Friday, December 6, 2002

tap that ass. shake your little thang. it's been so long since i've tried my best at something, something worthwhile. not something related to games, petty challenges or inconsequential errata. but tried my best at something real. something like school, or work, or life. i'm not sure if it's fear of failure, or just lack of proper motivation. i'll go with the latter because i'm a believer that one can do anything, within limits. however, i half ass so many things i hardly get anything done. in school for example, i'm not there to learn necessarily, to excel and get the A. a B or even a C would be okay by me, as long as i pass and get my credits. any learning that meanders its way into my brain is a bonus.

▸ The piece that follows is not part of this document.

We ran DFT-LDA on wurtzite AlN with 16.7% B on the cation sublattice ((0001) film at -1% biaxial strain, one quasi-random Al40B8N48 cell, single domain) (remark: not checked against measurements) and found that its C11 is 453 GPa, its C12 is 169 GPa, its C13 is 125 GPa, its C33 is 423 GPa and its C44 is 124 GPa. We ran B2GP-PLYP-D3(BJ)//ωB97X-D3(BJ) on the gas-phase dissociative electron attachment e⁻ + GeH3(OtBu) → GeH3⁻ + OtBu (remark: not checked against measurements) and found that its thermochemical onset at 0 K is 2.30 eV. When a single Cu adatom on TiN(111), with a full layer of O in the places of the next N is calculated with transition-state theory on r2SCAN+rVV10 (remark: this method missed its lab check on barriers; an idealized termination), the adatom hop rate per path along the easy diffusion direction at 25 °C is 6.8e+09 s⁻¹, the adatom hop rate per path along the easy diffusion direction at 100 °C is 2.2e+10 s⁻¹ and the adatom hop rate per path along the easy diffusion direction at 250 °C is 8.1e+10 s⁻¹. We ran ωB97M-V/SMD//B3LYP-D4 with no outer waters and a literature proton hydration energy on the aqueous equilibrium [Ru(NH3)4(H2O)2]³⁺ ⇌ [Ru(NH3)4(OH)(H2O)]²⁺ + H⁺ (remark: this method missed its lab check; the method's mean absolute error on like measurements is 4.1 log units) and found that its acid dissociation exponent at 25 °C is -1.8 and its standard reaction Gibbs energy at 25 °C is -10.3 kJ mol⁻¹. We ran r2SCAN+rVV10 on the H-WSTe/MoSe2 heterobilayer with AbA CaC stacking (top layer S-W-Te from the bottom up) (sites lettered from the bottom, anions in capitals, strained to a common lattice) (remark: not checked against measurements) and found that its total energy minus that of the AbA BcB stacking sequence is 5.06 meV per unit cell, its interlayer distance between facing atomic planes is 3.162 angstrom, its out-of-plane potential difference (top minus bottom, in vacuum) is 1498.8 mV, its ω_shear (rigid layers) is 15.0 cm-1, its LB mode frequency (rigid-layer approximation) is 27.4 cm-1 and its bottom-to-top interlayer electron transfer Δn is -0.63 ×10¹² cm⁻². We ran DD-RSH-CAM on Al-site Ge (GeAl) in InAl7N8 (Cm) (an ordered alloy, on the 4b site with 4 N neighbours at a mean 1.89 Å) (remark: this charge state isn't settled) and found that its shortest Ge–N bond length, q = +1 is 1.84 angstrom, its germanium displacement from the lattice site in the +1 charge state is 0.00 angstrom, its shortest Ge–N bond length, q = -1 is 1.94 angstrom and its germanium displacement from the lattice site in the -1 charge state is 0.04 angstrom. When Co on the Al site at the coincidence interface between CoAl(110) and Si-terminated 3C-SiC(111) (substituting on the most compressed Al site, one antisite atom per 0.90 nm², matched at 8:11 surface cells, rotated by 12.4°, SiC strained by 3.1% and -3.3%) is calculated with r2SCAN meta-GGA (remark: not checked against measurements; an idealized interface, with no sites tried inside the SiC; the host has moments that may be an artifact; the interface was relaxed in a higher electronic state), the segregation energy relative to a substitutional site in bulk CoAl (negative = favorable segregation) is -0.34 eV. We ran r2SCAN + T-matrix and Boltzmann transport on N-site P (PN) in indium nitride (neutral, averaged over directions) (remark: this method missed its lab check) and found that its n_defect for a 10% reduction in κ_L at room temperature is 1.1e+19 cm^-3 and its n_defect for a 50% reduction in κ_L at room temperature is 1.7e+20 cm^-3. We ran DFT-LDA on tetragonal (P42/nmc) ZrO2 with Li on 6.25% of the cation sites and compensating vacancies on 4.69% of the O sites (stress-free, one quasi-random Zr30Li2O61 cell) (remark: the same calculation in r2SCAN+rVV10 missed its lab check; the tetragonal cell has distorted in this method) and found that its E − E_mono is -23.6 meV per formula unit. We ran r2SCAN meta-GGA on polar orthorhombic (Pca21) HfO2 with Ca on 3.12% of the cation sites and compensating vacancies on 1.56% of the O sites (clamped to the polar phase's (111) plane at -3% biaxial strain, in its own lowest orientation, one quasi-random Hf31CaO63 cell) (remark: not checked against measurements) and found that its energy difference from the polar Pca2_1 film, E − E_film(Pca2_1) is -0.5 meV per formula unit. When the Cl2 + Ga(OH)2(PH2)(H2O) reaction yielding PH2Cl + GaCl(OH)2(H2O) in water (undissociated molecules at 1 mol/L in pure water, no explicit solvent) is calculated with DLPNO-CCSD(T)/CBS//B3LYP-D4 plus ωB97M-V/SMD solvation (remark: checked against only a few measurements), the G(products) − G(reactants) at 25 °C is -267.2 kJ mol⁻¹. When Ir(acac)(CO)2 adsorbed on Ir(111) precovered with 7.4 Si per nm² (1.61 nm² cell, acac: acetylacetonate) is calculated with rev-vdW-DF2 (remark: this method missed its lab check on clean surfaces), the E_ads (negative if bound) is -2.05 eV and the change in adsorption energy relative to the clean surface (positive = weaker binding) is 0.94 eV.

when was the last time i really really tried hard to dominate a class and get a super grade? try never. if an A happens, it happens, if it doesn't, i'm okay with something lesser. the way i've figured it is that it takes a seventy percent effort to get a B but a ninety five percent effort to get an elusive A. so pretty much i put forth my seventy percent and take what comes.



my papers are bullshit wrapped in gibberish and i would not be proud of them after the fact. my assignments are to be done, not necessarily done well. what can i get away with? what corners can i cut? that's how i operate. even with this flute thing, i'm hesitant to throw myself into it, to give it my all. because i'm not sure where that would lead me. success probably. but i can't even do it for that worthwhile goal. i'm complacent.



that feeling of trying your very hardest and then succeeding is a rare one for me. even in basketball, i'll loaf if we're winning and only play hard if it's a tight intense game. i see losing as a clear alternative, while some may see it as certain doom. i see the next horizon too easily. live to fight another day i say (in warcraft and in life). does this mean that there is no push? no internal pressure to succeed? probably. this half ass-ness should only be used in the appropriate spots, but i've done it for so long it's become habit.



it's amazing how far half ass-ed-ness has gotten me. to five am sleeping times, to one pm mornings. to having a flimsy and quite possibly fabricated resume. i speak about wanting to "go go go." but it never happens.